Commission structure may need Govt intervention: FMA
It and the Reserve Bank yesterday released their response to insurers’ reports on what they planned to do as a result of the regulators’ conduct and culture review of the sector.
The FMA and Reserve Bank said they were disappointed. Some work plans were not deep or broad enough, chief executive Rob Everett said, and even those that were did not make it clear they were committing the resource required to deliver effectively on them.
Between them, insurers identified at least 75,000 customer issues requiring remediation worth at least $1.4 million.
Everett said the FMA remained concerned about high upfront commissions being paid to advisers.
He said insurers who were part of bank groups and sold more of their products directly to consumers had moved more quickly on sales incentives.
Those who paid commission to third-party advisers were proving more of a challenge and there had been no movement from the industry at all, he said.
The regulators had asked insurers to make it clear how they would manage the conflict of interest potential in the model of paying advisers to distribute a product.
“Some turned around and said it’ll all be sorted in the financial advice legislation,” he said.
Everett said while insurers said they understood the issues, they did not want to make a change themselves.
"If they keep saying ‘we’re not willing to contemplate change unless the Government makes us’ that’s exactly what might happen.”
Everett said New Zealand would remove commission “at its peril”, as shown by the Australian and UK experience.
But he said the model needed to be shown to be working properly. “Life insurers aren’t really accepting they have responsibility for how their products are being sold.”
There would be a first-mover disadvantage for the insurer who made the initial move to cut upfront commission, he said. “Advisers will sell through another channel.”
There could be competition issues if the industry banded together to come up with a new model.
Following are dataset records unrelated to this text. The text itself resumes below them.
DFT results

When YSnPSe (R3m, #160) is calculated with r2SCAN+rVV10, the magnetic moment per atom is 0.0 μB per atom.

When monoclinic NaSbS2 (C2/c) is calculated with DFT-HSE06, the calculated minimum direct band gap is 1.44 eV. In the lab, NaSbS2 (alloy, Fm-3m) shows a smallest direct gap of 2.0 eV (film, optical absorption).

When NbBr2F2 (I4/mmm, #139) is calculated with rev-vdW-DF2, the magnetic moment per atom is 0.0 μB per atom.

We ran DFT-r2SCAN on Ho6BiSbO6 (Cm, #8) and found that its theoretical density is 9.22 g/cm^3 and its formation energy with respect to competing phases is 36 meV/atom.

When Lu2CCl2 (P3m1, #156) is calculated with DFT-HSE06, the calculated Eg is 1.8 eV.

We ran DFT-r2SCAN on K3AgW2O8 (C2/c, #15) and found that its theoretical density is 4.98 g/cm^3, its formation energy with respect to competing phases is 27 meV/atom and its atomisation energy per atom is 5.25 eV atom⁻¹.

When LuBN (Cmcm, #63) (wavelength: 633, thickness: 10) is calculated with PBE, for the best-conducting or the mean polarisation, the lowest plasmon resonance energy (max-conductivity or avg. polarization) is 1.79 eV.

We ran DFT-r2SCAN on CsAgO (Cmcm, #63) and found that its r2SCAN-calculated ε_inf is 3.53.

When CuZn3Te3Br (R3m, #160) is calculated with r2SCAN+rVV10, the calculated Eg is 1.1 eV.

We ran r2SCAN, of the electrons alone, at long wavelengths on chalcopyrite CuAlTe2 and found that its birefringence is 0.007 and its refraction index is 2.931. When it is measured, the refractive index is 3.3 (chalcopyrite).

We ran DFT-r2SCAN on Ti6Re (R-3, #148) and found that its maximum atomic magnetic moment μ_max is 0.41 μB, its μ0M is 0.00 T, its absolute DOS spin polarization at EF is 0.0 % and its energy by which FM order is favored over the best competing order is -10 meV per magnetic atom.

When CaSnSe2 (R-3m) is calculated with the Wannier-Mott model (on r2SCAN's masses and permittivity), the a_exc (Wannier-Mott) is 37.7 Å and the exciton binding energy in the hydrogenic Wannier model is 0.022 eV.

ZrSnO4 (zirconium tin oxide) (space group I-4m2, #119), (100) surface, thickness t = 9.9 Å by HSE06 -> CBM depth below vacuum 3.43 eV
Sb2S3, sheet by HSE06 -> CBM depth below vacuum 3.75 eV
CaYAgS3 (calcium yttrium silver sulfide) (space group P2_1/m, #11), (100) surface, thickness t = 7.3 Å by r²SCAN+SOC -> CBM depth below vacuum 4.01 eV
BaCuPS4 (space group I-4, #82), (100) surface, thickness t = 16.9 Å by r2SCAN -> CBM depth below vacuum 2.63 eV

DFT results

Q: What does DFT (r2SCAN) give for Zr₃Co₄Si₄ (zirconium cobalt silicide) (Immm) ((001)-plane biaxial strain: -2.4%)?
A: The mean density of states in a window of roughly ±0.4 eV centred on E_F is 0.612 states/eV per atom and the average in-plane stress (σ_xx + σ_yy)/2 (tensile > 0) is -10.24 GPa.

Task: estimate the hybrid DFT (HSE06) result for W6Mo3Cr3C7N5 (P1) (+1% biaxial strain in the (001) plane).
Answer: mean density of states in a window of roughly ±0.4 eV centred on E_F 0.268 states/eV per atom, energy relative to the unstrained structure 4.743 meV/atom and average in-plane stress (σ_xx + σ_yy)/2 (tensile > 0) 7.886 GPa

Task: estimate the DFT (r2SCAN) result for the Nb-Co compound NbCo₂ (P6₃/mmc) (-1.5% axial strain along [0001] at fixed cross-section).
Answer: mean density of states in a window of roughly ±0.4 eV centred on E_F 1.307 states/eV per atom, DOS spin polarization near E_F -11.92 % and maximum spin magnetic moment on a single atom 1.486 μB

Task: estimate the DFT (r2SCAN) result for Hf3TiRh4As4 (Pm) (on the lattice of Hf3TiRh4Si4) (remark: doubtful: the average over energy may be far from the value at the Fermi level itself, and can even change the other way).
Answer: mean density of states in a window of roughly ±0.4 eV centred on E_F 0.264 states/eV per atom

With r²SCAN, we obtain for trigonal Hf2Co2SnSb (P321) a cell volume per atom of 17.2 Å³/atom.

Calculations on HfSn2O6 (P42/mnm) with r²SCAN yield a cell volume per atom of 12.3 Å³/atom.

With r2SCAN+rVV10, we obtain for rhombohedral InSbTe3 (R3m) a cell volume per atom of 32.1 Å³/atom.

With r²SCAN, we obtain for tetragonal Li2HgGeSe4 (P-42m) a cell volume per atom of 24.9 Å³/atom.

Calculations on Ba3Sr3Au4Al4O10 (R3) with r²SCAN yield a cell volume per atom of 18.8 Å³/atom.

With r²SCAN, we obtain for ScHfTiN3 (P3m1) a cell volume per atom of 10.8 Å³/atom.

Calculations on triclinic Cs3KHf2O6 (P-1) with r²SCAN yield a cell volume per atom of 20.6 Å³/atom.

With r²SCAN, we obtain for tetragonal DyBi2O4I (P4/mmm) a cell volume per atom of 18.5 Å³/atom. Measurements on it find a volume of 18.23 Å³/atom (diffraction).

With r2SCAN+rVV10, we obtain for monoclinic TaOBr3 (C2/m) a cell volume per atom of 25.8 Å³/atom.

Calculations on KMg2ScSe2S2 (P-3m1) with r²SCAN yield a cell volume per atom of 24.4 Å³/atom.

With r²SCAN, we obtain for Co3BO6 (Pnma) a cell volume per atom of 8.5 Å³/atom.

Calculations on tetragonal HfNb2VC3N (P4/mmm) with r²SCAN yield a cell volume per atom of 11.0 Å³/atom.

“Most people who talk to us acknowledge the model has difficulties and complications but everyone is saying they want the Government to change it, ‘even though we don’t like it either, we’re not willing to change it’. It feels like a lack of industry leadership.”
Financial Services Council chief executive Richard Klipin said improvements were a work in progress. But he said the sector needed to do more, and faster, to improve identified issues.
“Conduct, culture and ensuring great consumer outcomes is paramount. Improvements across the sector remain a work in progress and this latest review from the FMA and Reserve Bank demonstrates that.
“Individual members will now work through their specific issues raised by the FMA and respond appropriately with steps to rectify them.
“It is important to note that there is a lot of work going on across the sector in addition to the regulator processes to improve culture and conduct. This includes the development of an FSC code of conduct, ending overseas conferences and other soft commissions, and strongly supporting the progression of the Financial Services Legislation Amendment Act.
“Good progress has been made in recent months but we need to continue to work with urgency and focus to build the trust of stakeholders and to ensure we are serving New Zealanders in a fair and transparent way.
Commerce Minister Kris Faafoi said the Government was still working on its measures to fast-track improved conduct in the sector and would make an announcement soon.